John Adams is one of the most frequently performed living composers in the realm of Western Art Music. As one of the foremost composers of minimalism, his solo piano work Phrygian Gates, to him, represents his initiation into this musical style, and as such, his “Opus one” (Hallelujah Junction 89). This work, representing a significant point in the development of Adams’ musical style, also represents a significant occurrence in the development in the Western-classical music: the emergence of tonality.

Past analysis of Phrygian Gates has uncovered great depth on the process-based compositional devices which Adams employs in the construction of this work, exploring its use of proportional and temporal constructs, additive and reductive motivic processes, and the organisation of diatonic pitch collections throughout the work. However, little research has been undertaken in the field of harmonic analysis, seeking to uncover the possibility of harmonic progressions and even functions. Furthermore, the past literature fails to question the underlying assumption that the modal structure which Adams’ claims is used throughout the work, that of alternating Lydian and Phrygian Modes, is perceived, or rather that the harmonies created and their functions serve to support these modal pitch centres.

This paper will investigate this aspect of Phrygian Gates, undertaking an analysis of harmony and harmonic progression Firstly, a micro-level analysis is undertaken in order to translate the slowly evolving texture of the work into vertical harmonies.

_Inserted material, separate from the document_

changing roles (within 2 meV)", "r²SCAN": "with the layers changing roles", "PBEsol": "by the tetragonal structure or with the layers changing roles (within 2 meV)", "LDA": "by the tetragonal structure", "HSE06": "with the layers changing roles, but only by points at the r²SCAN+rVV10 tops, which may not be its own"}, "lowest_free_path_found": {"search": "PET-MAD relaxed 14 paths, towards 3 reversed states. The one that was kept, by its r²SCAN+rVV10 top, began as the route by the tetragonal structure, taken as a moving front. It has 2 high summits in PET-MAD, of which r²SCAN+rVV10 refined 1.", "barrier_meV_per_formula_unit": {"r²SCAN+rVV10": 59.0, "r²SCAN": 56.1, "PBEsol": 56.5, "LDA": 56.5, "HSE06": 52.1}, "r²SCAN+rVV10": {"barrier_eV_per_cell": 1.89, "barrier_over_the_lowest_uniform_one": 0.91, "rows_of_oxygen_at_the_top": {"under a fifth of the way": 0, "on their way": 8, "over four fifths of the way": 0}}, "top": {"r²SCAN+rVV10": {"a_b_c_A": [5.208, 5.041, 5.042], "volume_per_cation_site_A3": 33.08, "by_element": {"Al": {"coordination": 4.0, "bond_A": 1.824, "bader_charge_e": 2.59}, "Hf": {"coordination": 6.3, "bond_A": 2.12, "bader_charge_e": 2.74}, "Nb": {"coordination": 5.0, "bond_A": 1.976, "bader_charge_e": 2.87}, "O": {"coordination": 3.1, "bond_A": 2.103, "bader_charge_e": -1.37}}, "mean_anion_shifts_from_fluorite_A": {"tetragonal_along_a": 0.315, "polar_along_c": -0.078, "antipolar_along_c": -0.059}}, "gap_eV": {"r²SCAN+rVV10": 3.75, "HSE06": 4.87}}}, "changes": {"from": "HfO2, stress-free", "the barrier to uniform reversal by the tetragonal structure, in meV per formula unit": {"r²SCAN+rVV10": -21.0, "r²SCAN": -25.0, "PBEsol": -15.7, "LDA": -13.3, "HSE06": -24.4, "methods_agree_on_the_sign": "yes"}, "the barrier to uniform reversal with the layers changing roles, in meV per formula unit": {"r²SCAN+rVV10": -26.3, "r²SCAN": -24.0, "PBEsol": -24.3, "LDA": -26.8, "HSE06": -23.4, "methods_agree_on_the_sign": "yes", "note": "The other case's record lists a doubt on this."}, "the barrier to uniform reversal across the cation planes, in meV per formula unit": {"r²SCAN+rVV10": -7.8, "r²SCAN": -7.7, "PBEsol": -9.2, "LDA": -9.9, "HSE06": -8.8, "methods_agree_on_the_sign": "yes"}, "the barrier on the lowest free path found, in meV per formula unit": {"r²SCAN+rVV10": -1.9, "r²SCAN": -9.3, "PBEsol": -3.5, "LDA": -3.2, "HSE06": -19.2, "methods_agree_on_the_sign": "too close to tell"}, "the polarisation that reverses by the tetragonal structure, in μC/cm²": {"r²SCAN+rVV10": -1.9, "r²SCAN": -2.6, "PBEsol": -2.0, "LDA": -1.7, "methods_agree_on_the_sign": "yes"}, "the polarisation that reverses across the cation planes, in μC/cm²": {"r²SCAN+rVV10": 2.5, "r²SCAN": 3.1, "PBEsol": 2.6, "LDA": 2.2, "methods_agree_on_the_sign": "yes"}}, "r²SCAN+rVV10_structure_at_the_top_by_the_tetragonal_structure": {"cell_A": [[10.449, 0.0, 0.0], [0.0, 10.088, 0.0], [0.0, 0.0, 10.092]], "fractional_positions": {"Al": "0.9982 0.9916 0.0265", "Hf": "0.9893 0.0048 0.5294; 0.9986 0.2334 0.2674; 0.0074 0.2334 0.7914; 0.9922 0.4869 0.0237; 0.9905 0.5008 0.5275; 0.0045 0.7566 0.2688; 0.0075 0.7514 0.7879; 0.2663 0.9993 0.2720; 0.2605 0.9970 0.7773; 0.2469 0.2448 0.0346; 0.2369 0.2425 0.5365; 0.2455 0.4980 0.7837; 0.2475 0.7469 0.0276; 0.2307 0.7455 0.5268; 0.5004 0.0058 0.0176; 0.4912 0.0053 0.5213; 0.5091 0.2513 0.2742; 0.4928 0.2603 0.7674; 0.4988 0.5118 0.0168; 0.4907 0.5078 0.5214; 0.5153 0.7462 0.2721; 0.5022 0.7480 0.7637; 0.7571 0.9971 0.2669; 0.7521 0.0146 0.7739; 0.7308 0.2571 0.0073; 0.7433 0.2491 0.5193; 0.7661 0.5012 0.2734; 0.7605 0.5147 0.7705; 0.7449 0.7560 0.0187; 0.7507 0.7545 0.5268", "Nb": "0.2529 0.4985 0.2810", "O": "0.1625 0.1394 0.1789; 0.0933 0.1395 0.4216; 0.1423 0.1190 0.6687; 0.0965 0.1069 0.9283; 0.0945 0.3727 0.1483; 0.1681 0.3873 0.4010; 0.0832 0.3617 0.6435; 0.1478 0.3596 0.8954; 0.1650 0.6302 0.1715; 0.0931 0.6323 0.4111; 0.1437 0.6183 0.6602; 0.1033 0.6154 0.9153; 0.0911 0.8703 0.1199; 0.1585 0.8734 0.3784; 0.0849 0.8614 0.6305; 0.1708 0.8482 0.8688; 0.4065 0.1392 0.1428; 0.3490 0.1342 0.4013; 0.3916 0.1330 0.6474; 0.3468 0.1333 0.8987; 0.3347 0.3998 0.1419; 0.4111 0.3899 0.3792; 0.3374 0.3853 0.6441; 0.3978 0.3847 0.8936; 0.4082 0.6465 0.1334; 0.3438 0.6307 0.3877; 0.3909 0.6394 0.6355; 0.3529 0.6330 0.8895; 0.3411 0.9008 0.1136; 0.4160 0.8875 0.3689; 0.3348 0.8933 0.6183; 0.4177 0.8934 0.8677; 0.6592 0.1132 0.1289; 0.5985 0.1072 0.3810; 0.6447 0.1136 0.6333; 0.5955 0.1298 0.8831; 0.5816 0.3596 0.1164; 0.6681 0.3499 0.3615; 0.5786 0.3543 0.6100; 0.6472 0.3772 0.8661; 0.6591 0.6120 0.1348; 0.5994 0.6030 0.3829; 0.6431 0.6170 0.6375; 0.6049 0.6285 0.8875; 0.5942 0.8669 0.1316; 0.6635 0.8543 0.3788; 0.5883 0.8630 0.6262; 0.6595 0.8786 0.8861; 0.9167 0.0906 0.1515; 0.8481 0.1282 0.3934; 0.8934 0.1405 0.6485; 0.8472 0.1421 0.8939; 0.8439 0.3626 0.1302; 0.9170 0.3843 0.3779; 0.8257 0.4008 0.6170; 0.9002 0.3887 0.8733; 0.9156 0.6050 0.1630; 0.8468 0.6257 0.4069; 0.8974 0.6370 0.6563; 0.8566 0.6352 0.9043; 0.8430 0.8482 0.1585; 0.9076 0.8813 0.3959; 0.8394 0.8910 0.6428; 0.9146 0.8928 0.9016"}}, "notes_on_the_results": {"doubts": ["On the route with the layers changing roles HSE06 has only a point at the r²SCAN+rVV10 top, and is much lower there. Its own top may lie elsewhere on that band and be higher, so that point can't show that this route is its easiest."]}, "run_times": ["tighter r²SCAN+rVV10 relaxations of the phases in our DFT code, 15 runs (96 atoms): 78 to 354 s each on 8 vCPUs (AMD EPYC, Intel Xeon).", "one route's r²SCAN+rVV10 relaxations and elastic bands in our DFT code, with starts and steps from PET-MAD, 4 runs (96 atoms): 959 to 1,899 s each on 8 vCPUs (AMD EPYC).", "a search for paths with PET-MAD, and its r²SCAN+rVV10 saddles in our DFT code, 2 runs (96 atoms): 976 to 1,828 s each on 16 vCPUs (AMD EPYC).", "r²SCAN+rVV10 single points in our DFT code, with a search for lower electronic states and Bader charges (96 atoms): 1,147 s on 16 vCPUs (AMD EPYC).", "the phases, bands and saddle relaxed again in r²SCAN, in our DFT code, with steps from PET-MAD (96 atoms): 2,843 s on 8 vCPUs (AMD EPYC).", "tighter r²SCAN relaxations of the phases in our DFT code (96 atoms): 909 s on 8 vCPUs (Intel Xeon).", "r²SCAN single points in our DFT code, with a search for lower electronic states (96 atoms): 640 s on 16 vCPUs (AMD EPYC).", "the phases, bands and saddle relaxed again in PBEsol, in our DFT code, with steps from PET-MAD (96 atoms): 2,060 s on 8 vCPUs (AMD EPYC).", "tighter PBEsol relaxations of the phases in our DFT code (96 atoms): 205 s on 8 vCPUs (AMD EPYC).", "PBEsol single points in our DFT code, with a search for lower electronic states (96 atoms): 163 s on 16 vCPUs (AMD EPYC).", "the phases, bands and saddle relaxed again in LDA, in our DFT code, with steps from PET-MAD (96 atoms): 2,462 s on 8 vCPUs (AMD EPYC).", "tighter LDA relaxations of the phases in our DFT code (96 atoms): 322 s on 8 vCPUs (AMD EPYC).", "LDA single points in our DFT code, with a search for lower electronic states (96 atoms): 158 s on 16 vCPUs (AMD EPYC).", "HSE06 single points in our DFT code, with a search for lower electronic states (96 atoms): 92 s on one H200.", "r²SCAN+rVV10 single points in our DFT code, with a search for lower electronic states and Berry phases (96 atoms): 1,330 s on 16 vCPUs (AMD EPYC).", "r²SCAN single points in our DFT code, with a search for lower electronic states and Berry phases (96 atoms): 1,913 s on 16 vCPUs (AMD EPYC).", "PBEsol single points in our DFT code, with a search for lower electronic states and Berry phases (96 atoms): 414 s on 16 vCPUs (AMD EPYC).", "LDA single points in our DFT code, with a search for lower electronic states and Berry phases (96 atoms): 378 s on 16 vCPUs (AMD EPYC).", "r²SCAN+rVV10 single points in our DFT code, with a search for lower electronic states, 2 runs (96 atoms): 219 to 230 s each on 16 vCPUs (AMD EPYC, Intel Xeon)."]}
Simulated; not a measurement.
{"formula": "Nb2MoRu", "space_group": "P4/mmm", "property": "optical response and colour of a metal", "method": {"name": "r²SCAN", "program": "dft", "known_error": "In our tests on 21 metals, its reflectance near 633 nm missed the measured one by 4 percentage points in the median, but by 19 to 28 in copper, TiN and AuAl₂, and in an earlier test by 38 in VN."}, "notes": ["The spectrum is that of independent particles, without local fields or spin–orbit coupling. The free electrons' damping isn't calculated, but taken as 0.1 eV. The transitions between bands are smeared by 0.1 eV, and their lifetimes, which would smooth peaks and dips, are left out.", "A reflectance is a flat surface's at normal incidence, and the colour is that of its mirror reflection in daylight. They and ε are means over polarisations. The film is free-standing and has that mean ε, and the sunlight is AM1.5G. The sphere is far smaller than the wavelength, and a value for a range is a mean over photon energy.", "The lowest plasmon is taken as the first energy at which ε₁ rises through zero with an ε₂ under 2, or under 5 if that zero is sharp. The strongest peak of energy loss can lie far higher. Over 8 eV ε₁ often grazes zero, so the plasmon can be many eV wide, and another zero could have counted. Its energy hasn't been tested against measurement."], "values": {"unscreened_plasma_energy_of_free_electrons_eV": 5.36, "least_unscreened_plasma_energy_over_polarisations_eV": 5.22, "polarisation_of_plasmon_and_onset": "none, as they are those of the mean ε", "lowest_plasmon_eV": 10.81, "interband_onset_eV": null, "reflectance_percent": {"450 nm": 60, "550 nm": 65, "633 nm": 68, "650 nm": 69}, "permittivity_at_633_nm": {"ε1": -7.6, "ε2": 43}, "interband_ε2": {"0.5 eV": 57, "0.75 eV": 44, "1 eV": 32, "1.25 eV": 33, "1.5 eV": 61, "2 eV": 40, "3 eV": 23, "5 eV": 19}, "plasmonic_quality_−ε1/ε2_at_633_nm": 0.18, "colour_CIELAB": {"L*": 84, "a*": 0, "b*": 4, "C*": 4}, "sunlight_absorbed_by_an_opaque_piece_percent": 35, "daylight_through_a_10_nm_film_percent": 11, "width_of_hyperbolic_range_eV": 0.0, "absorption_of_a_small_sphere_in_water_um2_per_um3": {"400 to 700 nm": 8.9, "700 to 1350 nm": 2.4}, "mean_interband_ε2_from_800_to_2500_nm": 42}, "structure": {"cell": {"a": 4.51, "c": 3.183}, "sites": [["Nb", "2e", 0, 0.5, 0.5], ["Mo", "1a", 0, 0, 0], ["Ru", "1c", 0.5, 0.5, 0]], "relaxed_in": "r²SCAN", "starting_structure": "a calculated one from the Open Quantum Materials Database"}, "ground_state": {"method": "r²SCAN", "program": "dft", "energy_above_hull_meV_per_atom": 0, "magnetic_order": "none"}, "notes_on_the_results": {"notes": ["The free electrons' plasma energy is 5.36 eV (5.4 across c and 5.2 along c). The mean ε₁ first rises through zero at 0.92 eV, but with an ε₂ of 38 that is too damped to count as a plasmon. The lowest zero that is sharp, or has little loss, is the plasmon at 10.81 eV.", "Up to 8 eV, the mean ε₂ of the transitions between bands has a local peak of 70 at 1.6 eV. It is already over 1 at 0.3 eV, the lowest energy that is looked at, so no onset is given. A clear window, in which it stays under 1 just above the plasmon, is looked for only where the plasmon lies under 5 eV.", "At 633 nm, depending on the polarisation, it reflects 69% across c and 66% along c, a contrast of 3 points.", "The absorption of a small sphere of it in water has no strong, clear peak between 0.5 and 5 eV, but rises to 27 μm² per μm³ by 5 eV. The sphere's plasmon needs ε₁ near −3.5 and a small ε₂.", "From 2.89 eV to 3.33 eV, ε₁ is negative for one polarisation and positive for another, and that is the widest of several such stretches. But to count as hyperbolic it has to be larger in size than ε₂ in both, and no such range is 0.05 eV wide. Within that stretch it comes nearest at 3.04 eV, where ε is 1.7 + 24i across c and −3.3 + 23i along c."]}, "run_times": {"this_property": ["r²SCAN single point with independent-particle optics (4 atoms, 882 k-points, 441-point k-mesh for the optics, 71 bands, k·p interpolation between the k-points): 44 s on 4 vCPUs (AMD EPYC)."]}}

Secondly, a macro-level analysis of harmony, voice-leading, and prolongation will show that (1) the opening section of the work creates conflicting interpretations of modality and pitch-centricity in each diatonic area, creating modal ambiguity and harmonic interest, and (2) the final section of the builds large-scale harmonic functions across diatonic areas, connecting the entire section in a single progression toward the final mixed-modal tonic.